As soon as code grows beyond a single short script, structure starts to matter. Good organization makes later work on testing, version control, packaging, and collaboration much easier.
For a small Python project, a layout like this is often enough:
my-project/
├── data/
├── docs/
├── notebooks/
├── src/
│ └── my_project/
│ ├── __init__.py
│ └── analysis.py
├── tests/
├── README.md
└── pyproject.toml
Not every project needs every folder immediately, but the structure helps you separate concerns.
- Put reusable code in modules, not only in notebooks.
- Keep raw data separate from generated outputs.
- Use
tests/for checks, even if they begin very small. - Use
docs/for explanations and learning material.
Clear names reduce confusion:
- choose descriptive file names,
- group related functions into one module,
- avoid putting everything into a single giant script,
- prefer a few focused modules over one "miscellaneous" file.
Each format has a role:
- notebooks are good for exploration and teaching,
- scripts are good for repeatable command-style workflows,
- packages are good for reusable logic shared across files or people.

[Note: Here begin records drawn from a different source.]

First-principles data

BaAu2ZnSn in I-4m2, no. 119 by DFT-r2SCAN → interband ε2 (0.5 eV) 30, interband ε2 (0.75 eV) 43, interband ε2 (1 eV) 30, interband ε2 (1.25 eV) 29, interband ε2 (1.5 eV) 31, interband ε2 (2 eV) 17
Na2BaSi4 in Ima2 by DFT-r2SCAN → electron mass (along a) 0.62 m_e, electron mass (along c) 0.78 m_e, electron mass (along b) 1.9 m_e
C14 HoOs2 by DFT-r2SCAN → electrons per atom (filled shells, Ho 5d) 2.2, band centre from the Fermi level (filled shells, Ho 5d) -2.76 eV, electrons per atom (filled shells, Os 5d) 6.9, band centre from the Fermi level (filled shells, Os 5d) -3.06 eV
Pd3ScO6 in Cmmm, no. 65 by DFT-HSE06 → theoretical band gap 0.00 eV
H-type lanthanum disilicate in P-1, no. 2 by r2SCAN shifted to the HSE06 gap → onset of direct absorption at 1 per μm 6.88 eV, theoretical onset above band gap 0.04 eV, onset of direct absorption at 10 per μm 7.15 eV, direct absorption at 589 nm 0.00 per μm, efficiency of an ideal solar cell 0.5 μm thick by direct absorption 0.0 %
Sc2Ag3 in I4/mmm, no. 139 by DFT-r2SCAN → elastic constant (C11) 116 GPa, elastic constant (C12) 91.4 GPa, elastic constant (C13) 75.5 GPa, elastic constant (C33) 127 GPa, elastic constant (C44) 46.2 GPa, elastic constant (C66) 69.9 GPa
Na3FeH7 in P42/mnm, no. 136 by DFT-r2SCAN → energy above hull 0.0 meV/atom, cohesive energy 2.43 eV/atom, density 2.04 g/cm³
Pb2V2O5(SeO3)2 in P-1 by r2SCAN shifted to the HSE06 gap → refractive index at 589 nm (at 27° from a) 2.18, refractive index at 589 nm (at 22° from c) 2.30, refractive index at 589 nm (at 36° from b) 2.37
C30H28N4 in P-1, no. 2 by r2SCAN+rVV10 shifted to the HSE06 gap → refractive index at 589 nm (at 45° from c) 1.61, refractive index at 589 nm (at 10° from a) 1.85, refractive index at 589 nm (at 46° from c) 2.18
GdRuRhGe2 in I-4m2, no. 119 by DFT-r2SCAN → energy of formation -0.84 eV per atom
MgNiZn11 in C2/m, no. 12 by DFT-r2SCAN → mean Bader charge (Mg) 1.62 e, mean Bader charge (Ni) -0.47 e, mean Bader charge (Zn) -0.10 e
HfTiRuRh in F-43m by DFT-r2SCAN → bulk modulus 205 GPa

A strong habit is to move stable logic out of notebooks and into Python modules. That keeps notebooks shorter and makes the useful parts easier to test and reuse.
The topics in later RECODE modules build on this foundation:
- Git works better when changes are organized cleanly.
- AI coding assistants are more helpful in structured projects.
- Packaging becomes much easier when code already has a sensible layout.
Project organization is therefore not an "advanced extra." It is part of making your work easier to maintain from the beginning.